I had intended to have some bright, compelling content on this blog, especially in the months following the publication of Undivided Heart but the truth is I have barely had any strength for writing at all. I am managing my editing work and church roles (just) but my brain is too tired to put the mental boundaries in place so I find myself dealing with constant ‘leakage’ – thinking about the things I am supposed to be having time off from! – which doesn’t help preserve my energy.
I have been trying to get back into gentle reading although it is hard to focus. I have to give up and watch some TV – Once Upon A Time on Netflix is about the level I can cope with at the moment, when my brain has turned to sludge!

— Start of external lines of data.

{"formula": "MnFe₂CoNi₈", "sg": "P4/mmm", "case": "-3% [001] uniaxial strain", "xc": "DFT-PBE", "atomic volume [A^3/atom]": 11.1}
{"formula": "GeSi3C3Sn", "sg": "Cm", "xc": "DFT-r2SCAN", "ΔHf [eV per atom]": 0.22}
{"formula": "SnSiO4", "sg": "Cmmm", "case": "+2% biaxial strain in the (001) plane", "xc": "DFT-PBEsol", "atomic volume [A^3/atom]": 10.2}
{"formula": "AsBiSe₂Te", "sg": "R3m", "xc": "r²SCAN+D3(BJ)", "atomic volume [A^3/atom]": 27.5}
{"formula": "bismuth trisulfide", "case": "atomically thin sheet, biaxially strained in plane by +2%", "xc": "LDA (VWN)", "conduction-band effective mass [m_e]": 0.19}
{"formula": "ordered NiGe₀.₂₅Si₀.₇₅", "sg": "R3", "xc": "PET-OMat-S (machine-learned potential)", "shear modulus (VRH average) [GPa]": 34.91, "polycrystalline Young's modulus (Hill) [GPa]": 97.74, "elastic modulus C11 [GPa]": 230.5, "elastic modulus C12 [GPa]": 130.8, "elastic modulus C13 [GPa]": 135.9, "elastic modulus C33 [GPa]": 201.9}
{"formula": "ordered In₀.₂₅Ga₀.₇₅N", "sg": "P6̄m2", "xc": "DFT-PBE", "cell parameter a [Å]": 3.488, "cell parameter along the c axis [Å]": 9.608, "density [g/cm³]": 6.234, "mean nearest-neighbour distance [Å]": 2.014}
{"formula": "ordered Mg₀.₅Zn₀.₅Sc₂O₄", "sg": "F4̄3m", "xc": "DFT-PBEsol", "directionally averaged hole effective mass (harmonic mean) [m_e]": 1.054}
{"formula": "HgTe", "sg": "F-43m", "xc": "DFT-PBEsol", "θD from elastic constants [K]": 138.2, "experiment": "Debye temperature 142 K (sphalerite, 0 K)"}
{"formula": "Zr₃NiSi₄", "sg": "Pm", "case": "under 7.5 GPa", "xc": "DFT-PBEsol", "atomic volume [A^3/atom]": 15.4}
{"formula": "Bi₂Ti₂Cr₂O₁₁", "sg": "C2/m", "xc": "DFT-r2SCAN", "largest local magnetic moment (spin contribution) [μB]": 2.140}
{"formula": "Ca₄SnPbO₈", "sg": "P2/m", "xc": "DFT-r2SCAN", "remark": "doubtful", "directionally averaged hole effective mass (harmonic mean) [m_e]": 2.056}
{"formula": "ordered Ga₀.₄Al₀.₆As", "sg": "R3m", "xc": "PET-MAD-S 1.6 (machine-learned potential)", "ΔHf [eV per atom]": -0.55}
{"formula": "CdI2-type vanadium(IV) telluride", "case": "lattice parameters set to PtTe₂ values", "xc": "DFT-PBE", "remark": "doubtful", "mean magnitude of the group velocity on the Fermi surface [10⁵ m/s]": 2.660}
{"formula": "PbCaFeBiO₆", "sg": "F4̄3m", "xc": "RPBE", "remark": "doubtful", "electronic density of states near the Fermi level (within about 0.2 eV) [states/eV per atom]": 0.108, "electron spin polarization in an energy window around EF [%]": -53.44}
{"formula": "L12 Pt₃Mn", "xc": "CHGNet 0.3.0 (machine-learned potential)", "atomic volume [A^3/atom]": 15.2, "experiment": "volume 14.80 Å³/atom (diffraction)"}
{"formula": "GaY5N6", "sg": "P-6m2", "xc": "DFT-PBEsol", "conduction-band effective mass [m_e]": 0.33}
{"formula": "CdGeAs2", "sg": "Cm", "xc": "DFT-r2SCAN", "computed Eg [eV]": 0.00, "experiment": "CdGeAs2 (chalcopyrite, I-42d): band gap 0.53 eV (298 K)"}
{"formula": "stannic sulfide", "sg": "I4/m", "case": "-0.75% [001] uniaxial strain", "xc": "DFT-PBEsol", "atomic volume [A^3/atom]": 26.5}
{"formula": "Ge₂SbAlS₅", "sg": "P3m1", "xc": "HSEsol", "computed minimum direct band gap [eV]": 0.967}
{"formula": "elemental iron", "sg": "Fm3̄m", "xc": "DFT-r2SCAN", "remark": "doubtful", "elastic modulus C44 [GPa]": 281.2, "Voigt-Reuss-Hill Poisson ratio ν_VRH": 0.250, "polycrystalline longitudinal sound velocity [km/s]": 7.842, "polycrystalline transverse sound velocity [km/s]": 4.528, "θD from elastic constants [K]": 696.6, "experiment": "Fe (Im-3m): longitudinal speed of sound 5.85 km/s (plate (bulk) velocity), transverse speed of sound 3.25 km/s (298 K, isotropic average from elastic moduli), Debye temperature 453 K (calorimetric, heat capacity Debye fit); Fe (α, Im-3m): Poisson's ratio 0.29 (298 K)"}
{"formula": "WSe2", "case": "sheet, +4% biaxial strain in its plane", "xc": "DFT-HSE06", "computed Eg [eV]": 1.63}
{"formula": "α-tin monotelluride", "xc": "DFT-PBEsol", "B0 [GPa]": 47, "experiment": "SnTe (cubic, Fm-3m): bulk modulus 45.7 GPa (single crystal, 80 K, from single-crystal elastic constants)"}
{"formula": "ordered Sn₀.₅Si₀.₅ZrO₄", "sg": "Cmm2", "xc": "SevenNet-0+D3(BJ) (machine-learned potential)", "shear modulus (VRH average) [GPa]": 93.82, "polycrystalline Young's modulus (Hill) [GPa]": 245.4, "Voigt-Reuss-Hill Poisson ratio ν_VRH": 0.308, "polycrystalline longitudinal sound velocity [km/s]": 7.849, "polycrystalline transverse sound velocity [km/s]": 4.135, "θD from elastic constants [K]": 609.3}
{"formula": "SiC₇", "sg": "P4̄3m", "case": "ε_biax = +1.6% in the (001) plane", "xc": "DFT-HSE06", "computed Eg [eV]": 3.31}
{"formula": "NaBiRu2O6", "sg": "P4mm", "xc": "WC", "electronic density of states near the Fermi level (within about 0.2 eV) [states/eV per atom]": 0.545}
{"formula": "SrNbO₂Se", "sg": "P4/mmm", "xc": "DFT (LDA)", "elastic modulus C33 [GPa]": 220.2, "elastic modulus C44 [GPa]": 20.58, "Voigt-Reuss-Hill Poisson ratio ν_VRH": 0.307}
{"formula": "PdFeCo", "sg": "I4mm", "case": "lattice parameters set to MnFeCo values", "xc": "DFT-PBE", "magnetic moment per atom [Bohr magnetons per atom]": 1.42}
{"formula": "pyrochlore Lu2Ti2O7", "sg": "Fd-3m", "xc": "DFT-r2SCAN", "computed Eg [eV]": 3.07}
{"formula": "RuPI", "sg": "P6̄m2", "xc": "DFT-PBE", "electronic density of states near the Fermi level (within about 0.2 eV) [states/eV per atom]": 1.175}
{"formula": "ordered LaPd₂Ga₁.₅Al₁.₅", "sg": "P6/mmm", "case": "ε_biax = +2% in the (101̄0) plane", "xc": "DFT-PBEsol", "electronic density of states near the Fermi level (within about 0.4 eV) [states/eV per atom]": 0.431, "mean in-plane normal stress in the tension-positive convention [GPa]": 3.844}
{"formula": "ZrTi3Si3Ge", "sg": "Pm", "case": "-4.5% biaxial strain in the (001) plane", "xc": "DFT-PBEsol", "first-shell Zr bond distance (max.) [Å]": 2.927, "out-of-plane strain normal to (001) [%]": 4.792}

Speaking of Netflix, I recently watched Unrest. I knew it would be a ‘hard watch’ – focusing on ME and its impact on those who have it as a constant in their lives – especially those who have it in its most severe form. Although not in that ‘severe’ category, the touchstones are close enough for me to feel very raw on viewing it – a condition that is in so many ways a thief of life.

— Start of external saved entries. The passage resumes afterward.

First-principles data

NiAs-type SnCu (under biaxial strain of +2.4% in the (0001) plane, other dimensions fixed) was studied in SevenNet-l3i5 (machine-learned potential), where its strain-induced change in total energy equals 10.73 meV per atom and its mean in-plane normal stress in the tension-positive convention equals 3.484 GPa.

galena (PbS) in Fm-3m (+3% biaxial strain in the (111) plane) was studied in PBEsol, where its strain-induced change in total energy equals 11.23 meV per atom and its mean in-plane normal stress in the tension-positive convention equals 2.315 GPa.

Within MACE-MPA-0 (machine-learned potential), BeZnS2 in P-4m2, no. 115 (-1.2% strain applied along the [001] axis) is found to have a strain-induced change in total energy of 0.579 meV per atom and a uniaxial stress σ (positive in tension) of -0.890 GPa.

Within PBE, alpha-GeTe in R3m, no. 160 (under biaxial strain of -3% in the (0001) plane, other dimensions fixed) is found to have a strain-induced change in total energy of 18.17 meV per atom and a mean in-plane normal stress in the tension-positive convention of -3.699 GPa.

Within PET-MAD-S 1.6 (machine-learned potential), 2H-SiC in P63mc (-1.2% uniaxial strain along [0001]) is found to have a strain-induced change in total energy of 2.333 meV per atom and a uniaxial stress σ (positive in tension) of -6.026 GPa.

Within PET-MAD-S 1.6+D3(BJ) (machine-learned potential), ZnO in F-43m (+1% uniaxial strain along [001]) is found to have a strain-induced change in total energy of 0.155 meV per atom and a uniaxial stress σ (positive in tension) of 0.472 GPa.

Within GFN1-xTB (tight binding), cubic AlP (+2% strain applied along the [001] axis) is found to have a strain-induced change in total energy of 1.837 meV per atom and a uniaxial stress σ (positive in tension) of 1.374 GPa.

Within PBEsol+D3, AlBNAs in R3m, no. 160 (+2.4% biaxial strain parallel to (10-10)) is found to have a strain-induced change in total energy of 15.44 meV per atom and a mean in-plane normal stress in the tension-positive convention of 8.210 GPa.

half-Heusler LiZnN (+3% biaxial strain parallel to (111)) was studied in PET-OMAD-S+D3(BJ) (machine-learned potential), where its strain-induced change in total energy equals 13.24 meV per atom and its mean in-plane normal stress in the tension-positive convention equals 7.334 GPa.

Within rVV10, ZrO2 in P42/nmc, no. 137 (under biaxial strain of +3% in the (001) plane, other dimensions fixed) is found to have a strain-induced change in total energy of 33.51 meV per atom and a mean in-plane normal stress in the tension-positive convention of 14.55 GPa.

MgZn2O3 in I4/mmm (-2.25% uniaxial strain along [001]) was studied in rigid-ion Morse (force field), where its strain-induced change in total energy equals 4.160 meV per atom and its uniaxial stress σ (positive in tension) equals -6.706 GPa.

rutile SnO2 in P42/mnm, no. 136 (under biaxial strain of -4.5% in the (001) plane, other dimensions fixed) was studied in PET-OMAD-S (machine-learned potential), where its strain-induced change in total energy equals 67.76 meV per atom and its mean in-plane normal stress in the tension-positive convention equals -22.27 GPa.

Within PW91, O3-NaScO2 (+1% biaxial strain parallel to (0001)) is found to have a strain-induced change in total energy of 2.097 meV per atom and a mean in-plane normal stress in the tension-positive convention of 3.017 GPa.

Within MACE-MPA-0+D3(BJ) (machine-learned potential), Zn2STe in P3m1, no. 156 (under biaxial strain of -3% in the (0001) plane, other dimensions fixed) is found to have a strain-induced change in total energy of 19.07 meV per atom and a mean in-plane normal stress in the tension-positive convention of -4.628 GPa.

Within CHGNet 0.3.0 (machine-learned potential), Cs2AgSbCl6 double perovskite (+3.6% biaxial strain parallel to (111)) is found to have a strain-induced change in total energy of 4.773 meV per atom and a mean in-plane normal stress in the tension-positive convention of 0.657 GPa.

CaF2 in Fm-3m (+1% uniaxial strain along [001]) was studied in PBEsol, where its strain-induced change in total energy equals 0.420 meV per atom and its uniaxial stress σ (positive in tension) equals 1.429 GPa.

I wait for wellness, but I don’t know how long that wait will be. And when I say ‘wellness’ I am thinking of my previous baseline of health which, of course, is much lower than someone who is generally healthy and without a chronic illness. My normal is not the same as theirs, but I would like at least to get back to my normal; going downhill is disheartening.
Chronic illness results in paradox – longing not to be alone but too exhausted to reach out; feeling isolated but then being drained by too much social activity. We – and it is ‘we’, for there are many of us – live in that difficult balance. It’s a balance that even the most practised of us often lose, because although in adapting to our situation things can get easier, they never get easy.
I wanted to record some discussion videos for my book; I had good ideas and at least a few magic beans of enthusiasm; but someone has stolen my magic beans (oh dear, I really am watching too much Once Upon A Time!).
If you have read the book, and feel inclined, it would delight me if you were able to write a review on one of the online retail sites, etc., as I am struggling to do any kind of promotion myself and it is still in that all important first six months. I feel embarrassed asking, but asking for help – in whatever form – is something that becomes necessary when your magic beans are missing. THANK YOU to those who have supported me already in this way – and others – in this journey.
I have ideas but they are currently buried under a rather heavy blanket of fatigue. I hope that, like the daffodils emerging undaunted from under our recent heavy snow, they will finally be able to grow.